In January 1884 William Morris (1834-1896), poet, designer, socialist, and father figure of the arts and crafts movement, visited Leicester to deliver a lecture entitled "Art and Socialism." As leading members of the Leicester Secular Society, which had issued the invitation, Ernest Gimson and his older brother Sydney (1860-1938) were responsible for looking after Morris and waited nervously at the Leicester railway station to meet him. Within two minutes they were put at ease by his "delightfully breezy, virile personality" (4) Morris dined with the Gimsons that evening, and the conversation, which went on until nearly two in the morning, included the recommendation that Ernest Gimson should continue his architectural training in London. Morris subsequently provided him with letters of introduction to a number of architects, including John Dando Sedding (1838-1891), whose office Gimson joined in 1886.
The London to which Gimson came as an architectural student was the center for new ideas about the arts, and organizations such as the Society for the Protection of Ancient Buildings, the Art Workers' Guild and its offshoot, the Arts and Crafts Exhibition Society were newly established there. These groups provided a heady mixture of art, handwork, politics, and social economics for the younger generation emerging from the major architectural offices.

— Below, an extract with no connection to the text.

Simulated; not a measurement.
{"formula": "VN", "space_group": "P-6m2", "property": "optical response and colour of a metal", "method": {"name": "r²SCAN", "program": "dft", "known_error": "In our tests on 21 metals, its reflectance near 633 nm missed the measured one by 4 percentage points in the median, but by 19 to 28 in copper, TiN and AuAl₂, and in an earlier test by 38 in VN."}, "notes": ["The spectrum is that of independent particles, without local fields or spin–orbit coupling. The free electrons' damping isn't calculated, but taken as 0.1 eV. The transitions between bands are smeared by 0.1 eV, and their lifetimes, which would smooth peaks and dips, are left out.", "A reflectance is a flat surface's at normal incidence, and the colour is that of its mirror reflection in daylight. They and ε are means over polarisations. The film is free-standing and has that mean ε, and the sunlight is AM1.5G. The sphere is far smaller than the wavelength, and a value for a range is a mean over photon energy.", "The lowest plasmon is taken as the first energy at which ε₁ rises through zero with an ε₂ under 2, or under 5 if that zero is sharp. The strongest peak of energy loss can lie far higher. Over 8 eV ε₁ often grazes zero, so the plasmon can be many eV wide, and another zero could have counted. Its energy hasn't been tested against measurement."], "values": {"unscreened_plasma_energy_of_free_electrons_eV": 1.62, "least_unscreened_plasma_energy_over_polarisations_eV": 1.49, "polarisation_of_plasmon_and_onset": "across c", "lowest_plasmon_eV": 14.17, "interband_onset_eV": null, "reflectance_percent": {"450 nm": 55, "550 nm": 51, "633 nm": 49, "650 nm": 49}, "permittivity_at_633_nm": {"ε1": 22, "ε2": 18}, "interband_ε2": {"0.5 eV": 12, "0.75 eV": 10, "1 eV": 11, "1.25 eV": 12, "1.5 eV": 15, "2 eV": 18, "3 eV": 26, "5 eV": 12}, "colour_CIELAB": {"L*": 77, "a*": 0, "b*": -4, "C*": 4}, "sunlight_absorbed_by_an_opaque_piece_percent": 51, "daylight_through_a_10_nm_film_percent": 18, "width_of_hyperbolic_range_eV": 0.0, "absorption_of_a_small_sphere_in_water_um2_per_um3": {"400 to 700 nm": 5.9, "700 to 1350 nm": 2.1}, "mean_interband_ε2_from_800_to_2500_nm": 12}, "measured": ["Measured on VN (Fm-3m): plasma energy 6.4 eV (film, 300 nm, spectroscopic ellipsometry).", "Measured on VN (Fm-3m): plasma energy 8.04 eV (film, 295 K, Drude-Lorentz fit to published optical spectra)."], "structure": {"cell": {"a": 2.727, "c": 2.634}, "sites": [["V", "1a", 0, 0, 0], ["N", "1d", "1/3", "2/3", 0.5]], "relaxed_in": "r²SCAN", "starting_structure": "a calculated one from the Materials Project"}, "ground_state": {"method": "r²SCAN", "program": "dft", "energy_above_hull_meV_per_atom": 0, "magnetic_order": "none"}, "notes_on_the_results": {"notes": ["The free electrons' plasma energy is 1.62 eV (1.7 across c and 1.5 along c). The plasmon is given for light polarised across c, where the crystal conducts best. That polarisation's ε₁ first rises through zero at 0.24 eV, but with an ε₂ of 33 that is too damped to count as a plasmon. The lowest zero that is sharp, or has little loss, is the plasmon at 14.17 eV.", "Up to 8 eV, the mean ε₂ of the transitions between bands has local peaks of 30 at 2.8 eV, 17 at 4.6 eV, 14 at 5.6 eV and 14 at 6.7 eV. For light polarised across c, the ε₂ of the transitions between bands is already over 1 at 0.3 eV, the lowest energy that is looked at, so no onset is given. A clear window, in which it stays under 1 just above the plasmon, is looked for only where the plasmon lies under 5 eV.", "At 633 nm, depending on the polarisation, it reflects 51% across c and 44% along c, a contrast of 7 points.", "Between 0.5 and 5 eV, a small sphere of it in water absorbs with its most prominent peak at 3.81 eV, where its cross-section for each volume is 33 μm² per μm³ and ε is −1.3 + 9.3i for the polarisation that absorbs most. The sphere's plasmon needs ε₁ near −3.5 and a small ε₂.", "From 2.90 eV to 3.88 eV, ε₁ is negative for one polarisation and positive for another, and that is the widest of several such stretches. But to count as hyperbolic it has to be larger in size than ε₂ in both, and no such range is 0.05 eV wide. Within that stretch it comes nearest at 3.12 eV, where ε is −7.9 + 22i across c and 18 + 19i along c."]}, "run_times": {"this_property": ["r²SCAN single point with independent-particle optics (2 atoms, 16×16×16 k-mesh, 12 empty bands): 1.8 min on 4 vCPUs (AMD EPYC)."]}}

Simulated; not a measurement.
{"formula": "BaCaAs2O7", "space_group": "P-1", "property": "Seebeck coefficient against doping and temperature", "of": {"carriers": "holes"}, "method": {"name": "Boltzmann equation at a constant relaxation time, on HSE06's bands with spin–orbit coupling, as our own script fitted them to its levels and r²SCAN's", "program": "The DFT code and BoltzTraP2 26.3.1", "known_error": "In our only tests with gaps over 1 eV in r²SCAN, on three oxides and TiCoSb, whose gaps reach 2.2 eV, it fell short of all 14 measured coefficients, typically by a third."}, "notes": ["BoltzTraP2 interpolated the bands from 177 k-points that symmetry leaves distinct, and misses further points near the edges by about 1 meV.", "Each mass is that of one parabolic band with as many holes and the same conductivity or Seebeck coefficient.", "The values without an axis are for grains of all orientations side by side. In so low a symmetry the axes are the conductivity's principal ones, which are found anew at each doping and temperature.", "While one sign of carrier conducts, the coefficient depends on how the relaxation time changes with energy, and not on its length. The second set of values has scattering in proportion to the density of states, which in doped crystals missed measurements by more, nearly always falling short, and sometimes had the wrong sign.", "Doping only moves the Fermi level in the static crystal's bands, which is crude at 10²¹ per cm³. Phonon drag and polarons are left out, and whether the crystal can be so doped or so heated isn't calculated.", "The remaining notes are on the crystal's structure and ground state.", "The gap in r²SCAN is typically 20 to 30% too narrow, by our tests."], "caution": "Some of these results are doubtful; see the notes after them.", "structure": {"cell": {"a": 5.942, "b": 7.29, "c": 7.833, "alpha": 101.17, "beta": 90.28, "gamma": 95.83}, "sites": [["Ba", "2i", 0.22, 0.2685, 0.4336], ["Ca", "2i", 0.195, 0.1611, 0.8966], ["As", "2i", 0.2844, 0.6661, 0.8946], ["As", "2i", 0.3, 0.7704, 0.3112], ["O", "2i", 0.0824, 0.9013, 0.321], ["O", "2i", 0.0892, 0.8181, 0.8868], ["O", "2i", 0.2212, 0.4514, 0.7776], ["O", "2i", 0.2705, 0.6132, 0.1075], ["O", "2i", 0.2817, 0.6375, 0.462], ["O", "2i", 0.4499, 0.1015, 0.681], ["O", "2i", 0.4549, 0.233, 0.1254]], "relaxed_in": "r²SCAN", "starting_structure": "a guess, made by putting other elements into another crystal's structure, and relaxing or resizing it with learned potentials"}, "values": {"net_doping_per_cm3": [1e+18, 1e+19, 1e+20, 1e+21], "seebeck_coefficient_microvolt_per_K": {"300 K": [747, 549, 351, 157], "600 K": [801, 602, 404, 205], "900 K": [835, 637, 438, 240]}, "seebeck_coefficient_with_scattering_by_density_of_states_microvolt_per_K": {"300 K": [710, 512, 314, 120], "600 K": [777, 579, 380, 184], "900 K": [816, 618, 419, 222]}, "seebeck_coefficient_by_axis_microvolt_per_K": {"best conducting": {"300 K": [743, 544, 346, 151], "600 K": [791, 593, 394, 194], "900 K": [822, 623, 425, 226]}, "second": {"300 K": [749, 550, 353, 162], "600 K": [810, 612, 414, 216], "900 K": [843, 645, 447, 248]}, "third": {"300 K": [802, 603, 405, 203], "600 K": [852, 654, 455, 256], "900 K": [900, 702, 504, 307]}}, "conductivity_over_relaxation_time_1e18_per_ohm_m_s": {"300 K": [0.0032, 0.032, 0.32, 2.9], "600 K": [0.0021, 0.021, 0.2, 1.9], "900 K": [0.0015, 0.015, 0.15, 1.4]}, "conductivity_over_relaxation_time_by_axis_1e18_per_ohm_m_s": {"best conducting": {"300 K": [0.0067, 0.067, 0.67, 5.9], "600 K": [0.0041, 0.041, 0.4, 3.6], "900 K": [0.0027, 0.027, 0.27, 2.5]}, "second": {"300 K": [0.0025, 0.025, 0.25, 2.2], "600 K": [0.0017, 0.017, 0.17, 1.6], "900 K": [0.0013, 0.013, 0.12, 1.2]}, "third": {"300 K": [0.00047, 0.0047, 0.047, 0.51], "600 K": [0.00044, 0.0044, 0.044, 0.44], "900 K": [0.00042, 0.0042, 0.042, 0.41]}}, "fermi_level_below_the_valence_band_top_eV": {"300 K": [-0.17, -0.11, -0.05, 0.02], "600 K": [-0.4, -0.28, -0.16, -0.03], "900 K": [-0.64, -0.46, -0.28, -0.1]}, "conductivity_mass_in_electron_masses": {"300 K": [8.7, 8.7, 8.8, 9.8], "600 K": [14, 14, 14, 15], "900 K": [19, 19, 19, 21]}, "seebeck_mass_in_electron_masses": {"300 K": [7.1, 7.1, 7.1, 6.5], "600 K": [5.4, 5.4, 5.4, 5.0], "900 K": [4.7, 4.7, 4.7, 4.5]}, "highest_power_factor_over_relaxation_time_1e10_W_per_m_K2_s": {"300 K": 7.2, "600 K": 7.9, "900 K": 7.9}, "doping_at_that_power_factor_per_cm3": {"300 K": 7e+20, "600 K": 1e+21, "900 K": 1e+21}, "seebeck_coefficient_at_that_power_factor_microvolt_per_K": {"300 K": 182, "600 K": 205, "900 K": 240}, "gap_of_these_bands_eV": 5.77}, "ground_state": {"method": "r²SCAN", "program": "dft", "energy_above_hull_meV_per_atom": 0, "magnetic_order": "none"}, "notes_on_the_results": {"notes": ["The holes are so heavy that they may hop rather than move in bands, which the calculation assumes.", "The bands are r²SCAN's, corrected by a fit to HSE06's own levels at 37 k-points. Near the edges the fit misses a point that is left out of it by about 3 meV, on average.", "The bands have a gap of 5.77 eV, against a gap of 4.56 eV in r²SCAN with spin–orbit coupling.", "Within 0.3 eV of their top, the valence bands have maxima at the zone-boundary point k = (0, 0.5, −0.5) (one valley), at the zone-boundary point k = (0, 0.5, 0) (one valley, 0.04 eV lower) and at the zone-boundary point k = (0, 0, 0.5) (one valley, 0.19 eV lower). Here k is in the reciprocal axes of the conventional cell. Valleys with a barrier of under 15 meV between them count as one.", "The highest power factor is sought among the dopings of 10¹⁷ to 10²¹ per cm³ that give the coefficient the carriers' own sign, and leave the Fermi level within 0.5 eV of the gap. At 600 and 900 K it is still rising at one of those limits."]}, "run_times": {"this_property": ["r²SCAN+SOC single point with band energies, 6 runs (22 atoms, 36 k-points): from 30 s (bands at 7 k-points) to 83 s (bands at 71 k-points) on 16 vCPUs, summing to 5.5 min.", "Gaussian-process model of a hybrid's correction to the bands, 3 runs: 1 to 2 s each on 4 vCPUs (AMD EPYC), summing to 4 s.", "HSE06+SOC single point with band energies, 3 runs (22 atoms, 12 k-points, light settings): from 64 s (bands at 9 k-points) to 2.8 min (bands at 12 k-points) on 32 vCPUs, summing to 6.2 min.", "BoltzTraP2, band interpolation and Boltzmann transport (22 atoms, 20 bands, 177 irreducible k-points): 9 s on 4 vCPUs (AMD EPYC).", "BoltzTraP2, band interpolation and search for valleys (22 atoms, 20 bands, 177 irreducible k-points): 4 s on 4 vCPUs (AMD EPYC).", "Together these used 4.8 vCPU-hours."]}}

The motto of the Art Workers' Guild, founded in 1884, was "The Unity of the Arts," and the idea of handwork, of practicing as well as designing for a variety of crafts, fired up a generation. The bookbinder Thomas James Cobden-Sanderson (1840-1922) related his own conversion to handwork during an evening he spent with Morris and his wife, Jane (1839-1914), in 1883:
I was talking to Mrs Morris after supper, and saying how anxious I was to use my hands -- "Then why don't you learn bookbinding?" she said. "That would add an Art to our little community, and we would work together. I should like," she continued, "to do some little embroideries for books and I would do so for you," Shall bookbinding then be my trade? (5)
Gimson also sought firsthand experience in craftwork. His earliest designs, from about 1886, were for embroideries. Morris's firm encouraged interest in needlework among artistically inclined women by providing designs by himself and others for sale alongside the completed embroideries. Gimson's half-sister, Sarah (1844-1915), worked one of Morris and Company's designs, which may have inspired him to produce his own designs for samplers, tablecloths, and runners for her and others (see P1. TV).
He also took up decorative plasterwork, an architectural craft that by the mid-nineteenth century was carried out in semiskilled workshops producing standard cornices and rosettes or elaborate moldings cast from brass or wood originals. In the 1880s the Pre-Raphaelite painter Edward Burne-Jones (1833-1898) was one of a number of artists and architects to produce designs for plasterwork, and an exhibition of the craft was held at the Art Workers' Guild in 1887. Gimson was inspired to design for plaster but wanted to execute his own designs. During the summer of 1890 he came to an arrangement with the London firm of Whitcombe and Priestly, working with their craftsmen on orders for plasterwork but also paying the firm for the experience, working space, and materials to develop his own designs.